I’m doing some benchmarking of CUFFT and would like to know if my results are reasonable or not and would be happy if you would post some of your results and also specify what card you have.
I have a FX 4800 card.
The times and calculations below are for FFT followed by an invFFT
For a 4096K long vector, I have a KERNEL time (not counting memory copy times that is) of 14ms.
Using the 5Nlog(N;2) * 2 (the 2 comes from doing both fft and inv fft) formula, that gives 922 746 880 operations in 14ms gives:
(922 746 880) / (0.014s) = 62 GFLOPS.
I find this reasonable when comparing to other reuslts.
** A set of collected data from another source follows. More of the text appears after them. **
Computed values

We ran r²SCAN on tetragonal CsO2 and found that its ΔEf is -0.93 eV per atom. As measured, it has a formation enthalpy of -286.2 kJ/mol (single crystal, 298 K).
We ran HSE06 on BaCdGa4O8 (Imm2) and found that its ΔEf is -2.00 eV per atom.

SnPb₄S₃Se₂ in Imm2, #44, (100) in-plane biaxial strain of -3% / DFT-r2SCAN / cell volume per atom 26 Å³/atom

[r2SCAN] Ti3HfCN3 in P4/mmm, +3% uniaxial strain along [110]: cell volume per atom = 10.4 Å³ per atom
[vdW-DF2] BaBi2O4 in R-3m: cell volume per atom = 22.4 Å³ per atom
[LDA] NaCaSb in F-43m: cell volume per atom = 31.0 Å³ per atom
[PBEsol] MgIrAgIn in P-42m: cell volume per atom = 16.8 Å³ per atom
[HSE06] body-centered tetragonal In: cell volume per atom = 26.6 Å³ per atom [experimental value: volume = 25.49 Å³/atom (diffraction)]
[PBEsol] YCo in Cmcm: cell volume per atom = 19.2 Å³ per atom
[HSE06] Ca2H3Br in P-3m1, +0.8% strain applied along the [0001] axis: cell volume per atom = 15.2 Å³ per atom
[r²SCAN+rVV10] C4H12F4O2Se2Pb2 in P-1, at 4.5 GPa: cell volume per atom = 9.7 Å³ per atom
[PBEsol] La2Mn2CGa2 in C2/m: cell volume per atom = 18.4 Å³ per atom
[r2SCAN] Zr2Co2Cu in C2/c: cell volume per atom = 15.3 Å³ per atom
[r2SCAN] ordered Hg0.75Zn0.25Se0.5Te0.5 in R3m: cell volume per atom = 30.8 Å³ per atom
[r²SCAN+D3(BJ)] InSb3S2Te4 in Pm, biaxially strained by -1% in the (001) plane: cell volume per atom = 29.6 Å³ per atom
[MS-PBEl] WZnAl2 in I-4m2: cell volume per atom = 14.6 Å³ per atom
[HSE06] 6H-ZnS, +1.5% strain applied along the [11-20] axis: cell volume per atom = 20.0 Å³ per atom [experimental value: unstrained ZnS (10-layer polytype, P63mc): volume = 19.76 Å³/atom (diffraction)]
[PBEsol] infinite-layer CaFeO2 in P4/mmm, at 4 GPa: cell volume per atom = 11.0 Å³ per atom [experimental value: CaFeO2 (P4/mmm) at ambient pressure: volume = 12.69 Å³/atom (diffraction)]
[r2SCAN] Cd4AsSe2I in Aem2: cell volume per atom = 31.2 Å³ per atom
[HSE06] SrCaTi4O8 in Amm2: cell volume per atom = 11.0 Å³ per atom
[r2SCAN] CoPtSi4 in P4/mmm: cell volume per atom = 14.1 Å³ per atom
[HSE06] Si2CN4 in Aea2, -4.5% biaxial strain in the (010) plane: cell volume per atom = 12.2 Å³ per atom
[GFN1-xTB (tight binding)] Nb8Au in I4/mmm, +1% biaxial strain in the (001) plane: cell volume per atom = 18.2 Å³ per atom
[HSE06] VCu3 in Fm-3m: cell volume per atom = 12.1 Å³ per atom
[HSE06] Cd3Hg3SSe5 in P3m1: cell volume per atom = 28.7 Å³ per atom
[r2SCAN] Zr2CoGe in P2_1/m, biaxially strained by +1% in the (010) plane: cell volume per atom = 17.9 Å³ per atom
[HSE06] MoRhNi2 in P4/mmm: cell volume per atom = 12.4 Å³ per atom
[HSE06+D3] SO2 in Aea2, at 0.5 GPa: cell volume per atom = 17.9 Å³ per atom [experimental value: SO2 (Aea2) at ambient pressure: volume = 18.45 Å³/atom (143 K, diffraction)]
[rev-vdW-DF2] ordered In0.5Ga0.5S0.25Se0.75 in Pm, biaxially strained by -2.4% in the (001) plane: cell volume per atom = 25.6 Å³ per atom
[PBEsol] SnPb2STe2 in C2/m, C2/m order (remark: doubtful: it relaxed to a cell whose proportions differ from the given one's by over 8%): cell volume per atom = 30.0 Å³ per atom
[HSE06] Fr9Bi2Sb in Immm, -2.25% biaxial strain in the (010) plane: cell volume per atom = 54.4 Å³ per atom
[MACE-MPA-0 (machine-learned potential)] LaCr2Si2 in I4/mmm (remark: not the ground state; doubtful: it relaxed to a cell whose proportions differ from the given one's by over 8%): cell volume per atom = 18.0 Å³ per atom
[PET-MAD-S 1.6 (machine-learned potential)] CdZrF6 in P-31c, biaxially strained by -1% in the (0001) plane: cell volume per atom = 15.4 Å³ per atom
[GFN1-xTB (tight binding)] Pb5SnSe6 in P-3m1, +2% uniaxial strain along [0001]: cell volume per atom = 25.4 Å³ per atom
[optB88-vdW] TiIn7 in Fm-3m: cell volume per atom = 24.5 Å³ per atom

Calculated properties

Calculations on an O atom (bonded to 3 In and 1 Ga; 3.72 Å from the defect) at interstitial H (charge -1; as a hydroxyl; nearest metals In at 2.4 Å, Zn at 2.5 Å, Ga at 2.6 Å, Zn at 2.9 Å and In at 3.0 Å) in am-InGaZnO4 with LAK on r²SCAN geometries (remark: such values missed their lab check; a learned potential made the glass; the structure isn't a minimum in HSE06; it may ionize in a larger cell; metals trap two of the electrons, and in HSE06 such forms are almost never as stable as charge +1) yield a quadrupole coupling C_Q of ¹⁷O of -3.99 MHz.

Computed values

Task: estimate the HSE result for Ni$_{2}$PdIn$_{2}$ (P3m1, No. 156).
Answer: lowest q = 0 optical phonon frequency ν$_{opt}$ (minus sign if imaginary) 64.29 cm^-1

Q: What does MACE-MPA-0 (machine-learned potential) give for W$_{2}$CoPtSi$_{2}$ (R$\bar{3}$m, No. 166) (remark: doubtful: it relaxed to a cell whose proportions differ from the given one's by over 8%)?
A: The lowest q = 0 optical phonon frequency ν$_{opt}$ (minus sign if imaginary) is -36.56 cm^-1.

formula  space group  case  method  remark  result
Co3RhIr2 (11-20) surface  P3m1  film thickness 5.3 Å  PBEsol  -  mean distance to the nearest neighbour 2.393 Å; distance between the film's outermost nuclei 3.900 Å; shortest distance between two atoms 2.303 Å
W3NbSSe7  Pm  neutral V_Se (site 2 of 7), cell size N_atoms = 24  HSE06  -  density of states within about 0.4 eV of the Fermi level 0.277 states/eV per atom
ordered Na0.5Li0.5TaS2 (11-20) surface  P-3m1  film thickness 8.3 Å  SevenNet-0 (machine-learned potential)  -  surface energy 0.91 J/m²
MgPdGa  Pnma  (100) surface, 8.7 Å film  r2SCAN  -  density of states within about 0.2 eV of the Fermi level 0.437 states/eV per atom
ordered Sn0.3Ge0.3Si0.4  Cm  P_Ge (next to 1 Ge, 1 Si and 2 Sn), 1 in every 9 substituted  PBEsol  -  substitution energy 0.32 eV
ScYAs (100) surface  P4/nmm  film thickness 12.2 Å  HSE06  -  work function 3.41 eV
stannite HgCu2GeS4  I-42m  Ti_Hg, 1 in every 5 substituted  r2SCANh  -  calculated gap between filled and empty levels 0.675 eV
Pt3Cu5  R-3m  neutral Pt vacancy, 32-atom cell  HSE06  -  density of states within about 0.4 eV of the Fermi level 0.360 states/eV per atom
Mn3Si (trimanganese silicide)  R-3m  -  PBEsol  -  bulk modulus 237 GPa
Cs2BrClF12  R-3  -  HSE06  -  calculated band gap 4.85 eV
KFeAs  P4/nmm  Cu substituting for Fe, 1 in 8  mBEEF  -  density of states within about 0.4 eV of the Fermi level 0.552 states/eV per atom; spin polarisation near the Fermi level 16.32 %
RuRh2NiAl4  P4mm  neutral Rh vacancy (8-fold site), 32-atom cell  r2SCAN  -  mean outward shift of the defect site's first shell of neighbours -0.024 Å; largest shift of a host atom 0.035 Å
Hf3SnSe8  P2/m  neutral O interstitial, 24-atom cell, from the pure elements  LDA  doubtful: it includes the strain energy of another functional's geometry  defect formation energy -2.54 eV
GaCuPt2  I4/mmm  -  PBEsol  -  bulk modulus 221 GPa
Pb5Mg2S4Se3  R3m  neutral V_S (site 3 of 4), 42 atoms per supercell, pure elements as reference  HSE06  -  defect formation energy 2.12 eV
Sr2RuCoSi2  P-4m2  neutral Si vacancy, 24-atom cell, from the pure elements  r2SCAN  -  defect formation energy 3.57 eV
ReTl2Cl2Br4 (001) surface  C2/m  film thickness 11.8 Å  PBEsol  not the ground state  calculated band gap 0.46 eV
Ni15CoFe4  P4/mmm  Mn_Fe (site 2 of 2), dopant: Mn, 25%  r2SCAN+rVV10  -  density of states within about 0.4 eV of the Fermi level 0.662 states/eV per atom; spin polarisation near the Fermi level -58.12 %; net spin moment of the cell 25.62 μB; largest spin moment on one atom 3.628 μB
HfNiP2  P4/nmm  -  HSE03  -  density of states within about 0.4 eV of the Fermi level 0.286 states/eV per atom
IrLaGe2Si (100) surface  I4mm  film thickness 6.6 Å  r2SCAN+SOC  -  surface energy 1.14 J/m²
Hg2Ca3As2P2  Cm  -  HSE06  -  volume 23.3 Å³ per atom
ordered In0.8Al0.2P0.6Sb0.4  I-4m2  -  PET-OMat-S (machine-learned potential)  -  elastic constant C44 34.66 GPa; Poisson's ratio (Hill average) 0.278; Vickers hardness (empirical estimate) 3.957 GPa; longitudinal speed of sound in a polycrystal 4.258 km/s; transverse speed of sound in a polycrystal 2.360 km/s; elastic Debye temperature 254.7 K
ZnNbF6  P312  neutral F vacancy, 24-atom cell  r2SCAN+SOC  -  density of states within about 0.4 eV of the Fermi level 0.692 states/eV per atom
AsP  P21/m  Mg_As, 1 in every 16 substituted  HSE06+D3(BJ)  -  calculated gap between filled and empty levels 0.000 eV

However, when computing for vectors of 4096 elements and using a batch of 8192, we should have 8192 (5Nlog(N) * 2) operations. The operation took 34ms
(8192 * 5 * 4096 * log(4096;2) * 2) / (0.034s) = 110 GFLOPS.
This to me seems a bit high. I know the theoretical GFLOPS is higher, but this computation has complexity NlogN, and hence I feel it is a bit high. Also, I do not understand why the number of batches is such a large factor. Do you have any theory as to why the increased number of batches increases the GFLOPS?
Thanks, and looking forward to hearing your comments and thoughts!